According to the text on opera windows, which part of a car holds these small porthole sized side windows?

*** Opening of STUDY TEXT ***

Opera window, with photo-etched logo, and padded Landau roof on a Lincoln Continental Town Car
Opera window and padded Landau roof on an AMC Matador Barcelona coupe

Opera windows are small porthole sized side windows in the C-pillar of some cars. Typically offered in unison with a vinyl roof, they were a very common design feature of American automobiles during the 1970s. The design was new at the time, "... and would prove to be very popular, indicated by its imitation by almost every domestic manufacturer. The opera window was a fixed rear side window surrounded by a vinyl roof."[1]


  • History 1
  • Cars with opera windows 2
  • See also 3
  • Notes 4


Triple opera window on 1973 Dodge Charger SE coupe

This design element was used during the classical era of automobile styling. For example, “...the Elcar in 1924 was good looking...and even a fabric top in the style of a brougham with oval opera windows framed by landau bars....[2] Opera windows saw their demise in the 1930s. Perhaps the most notable return was the "porthole" in the 1956-57 Ford Thunderbird. It was provided as an option to improve rear-quarter visibility with the removable hardtop in place...[3] Opera windows were once again reintroduced on the 1972 Lincoln Continental Mark IV as an optional luxury feature, but it was almost universally ordered.

*** Close of STUDY TEXT ***
*** Opening of DATA PROVIDED ***

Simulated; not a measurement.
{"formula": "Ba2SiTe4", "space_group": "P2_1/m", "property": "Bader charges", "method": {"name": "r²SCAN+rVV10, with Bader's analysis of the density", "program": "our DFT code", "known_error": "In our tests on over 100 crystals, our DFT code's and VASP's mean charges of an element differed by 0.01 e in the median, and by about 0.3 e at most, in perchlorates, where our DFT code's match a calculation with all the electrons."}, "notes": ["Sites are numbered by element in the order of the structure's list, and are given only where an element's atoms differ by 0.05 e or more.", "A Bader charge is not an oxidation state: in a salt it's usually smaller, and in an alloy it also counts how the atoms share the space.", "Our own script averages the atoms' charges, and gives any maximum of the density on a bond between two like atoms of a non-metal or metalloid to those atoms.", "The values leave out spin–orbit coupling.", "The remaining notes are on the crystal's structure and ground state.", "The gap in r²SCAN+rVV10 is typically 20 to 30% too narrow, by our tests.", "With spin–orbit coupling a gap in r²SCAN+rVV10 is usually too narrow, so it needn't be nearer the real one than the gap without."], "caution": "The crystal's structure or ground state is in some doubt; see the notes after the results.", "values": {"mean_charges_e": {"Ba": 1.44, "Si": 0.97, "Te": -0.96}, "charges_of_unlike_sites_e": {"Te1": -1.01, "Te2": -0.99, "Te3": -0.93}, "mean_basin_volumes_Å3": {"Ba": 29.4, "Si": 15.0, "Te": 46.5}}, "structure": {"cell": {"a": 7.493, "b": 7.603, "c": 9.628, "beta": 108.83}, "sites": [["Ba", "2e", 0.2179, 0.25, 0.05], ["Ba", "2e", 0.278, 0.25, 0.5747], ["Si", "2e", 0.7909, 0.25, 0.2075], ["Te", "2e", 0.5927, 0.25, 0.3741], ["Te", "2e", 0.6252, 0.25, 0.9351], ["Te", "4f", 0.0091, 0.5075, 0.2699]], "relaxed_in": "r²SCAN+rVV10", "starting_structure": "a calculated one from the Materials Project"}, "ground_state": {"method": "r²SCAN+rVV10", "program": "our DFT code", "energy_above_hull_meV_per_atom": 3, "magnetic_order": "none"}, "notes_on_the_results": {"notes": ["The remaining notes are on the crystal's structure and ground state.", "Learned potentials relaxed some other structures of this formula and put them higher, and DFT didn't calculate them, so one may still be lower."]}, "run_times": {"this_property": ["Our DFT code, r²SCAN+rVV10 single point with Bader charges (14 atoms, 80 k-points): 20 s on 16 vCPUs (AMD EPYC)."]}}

*** Close of DATA PROVIDED ***
*** Opening of DATA PROVIDED ***

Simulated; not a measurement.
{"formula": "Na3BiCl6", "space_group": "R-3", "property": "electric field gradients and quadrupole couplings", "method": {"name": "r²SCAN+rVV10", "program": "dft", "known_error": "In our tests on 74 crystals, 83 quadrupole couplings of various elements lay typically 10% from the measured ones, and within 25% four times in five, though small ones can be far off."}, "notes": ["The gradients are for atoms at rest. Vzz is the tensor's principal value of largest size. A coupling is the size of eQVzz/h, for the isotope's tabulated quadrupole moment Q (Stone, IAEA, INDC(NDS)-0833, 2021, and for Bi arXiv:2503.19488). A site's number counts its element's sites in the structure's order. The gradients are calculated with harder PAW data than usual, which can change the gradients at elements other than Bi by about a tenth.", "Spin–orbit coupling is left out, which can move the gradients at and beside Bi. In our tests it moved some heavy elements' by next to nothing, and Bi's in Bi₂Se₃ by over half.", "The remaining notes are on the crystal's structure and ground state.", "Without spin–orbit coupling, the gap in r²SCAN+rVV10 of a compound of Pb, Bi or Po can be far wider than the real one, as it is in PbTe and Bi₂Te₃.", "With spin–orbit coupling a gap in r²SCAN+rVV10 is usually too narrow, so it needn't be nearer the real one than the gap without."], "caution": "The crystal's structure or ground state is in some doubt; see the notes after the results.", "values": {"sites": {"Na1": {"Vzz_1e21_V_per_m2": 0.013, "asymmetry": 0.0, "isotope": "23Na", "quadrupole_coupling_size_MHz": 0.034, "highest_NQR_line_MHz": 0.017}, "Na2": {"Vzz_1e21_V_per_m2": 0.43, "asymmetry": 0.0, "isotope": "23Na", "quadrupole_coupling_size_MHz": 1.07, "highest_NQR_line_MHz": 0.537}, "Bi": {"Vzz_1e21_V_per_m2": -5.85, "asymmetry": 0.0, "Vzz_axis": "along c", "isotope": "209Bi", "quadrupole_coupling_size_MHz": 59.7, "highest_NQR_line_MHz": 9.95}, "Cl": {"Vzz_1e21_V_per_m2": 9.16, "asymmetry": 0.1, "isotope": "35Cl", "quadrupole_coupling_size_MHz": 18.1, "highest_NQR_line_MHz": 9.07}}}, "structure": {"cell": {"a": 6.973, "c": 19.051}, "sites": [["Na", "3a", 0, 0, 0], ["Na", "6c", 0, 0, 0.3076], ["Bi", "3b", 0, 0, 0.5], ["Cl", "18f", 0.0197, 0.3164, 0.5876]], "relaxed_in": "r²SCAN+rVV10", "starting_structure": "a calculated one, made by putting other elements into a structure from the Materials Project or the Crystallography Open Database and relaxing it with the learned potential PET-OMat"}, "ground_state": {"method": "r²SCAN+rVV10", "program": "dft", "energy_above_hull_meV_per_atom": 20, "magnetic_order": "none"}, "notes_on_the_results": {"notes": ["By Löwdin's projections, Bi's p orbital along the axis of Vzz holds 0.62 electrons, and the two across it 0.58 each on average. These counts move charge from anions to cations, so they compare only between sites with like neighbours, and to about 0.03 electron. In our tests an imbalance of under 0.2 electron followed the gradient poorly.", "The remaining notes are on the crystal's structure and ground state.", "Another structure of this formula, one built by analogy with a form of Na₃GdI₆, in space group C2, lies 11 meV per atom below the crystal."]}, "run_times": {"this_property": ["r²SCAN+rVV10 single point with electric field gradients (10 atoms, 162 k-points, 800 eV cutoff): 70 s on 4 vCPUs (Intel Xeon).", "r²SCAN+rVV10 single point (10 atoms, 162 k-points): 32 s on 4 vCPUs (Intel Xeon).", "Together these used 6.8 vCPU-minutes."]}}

*** Close of DATA PROVIDED ***

ANSWER BOX -> The C-pillar.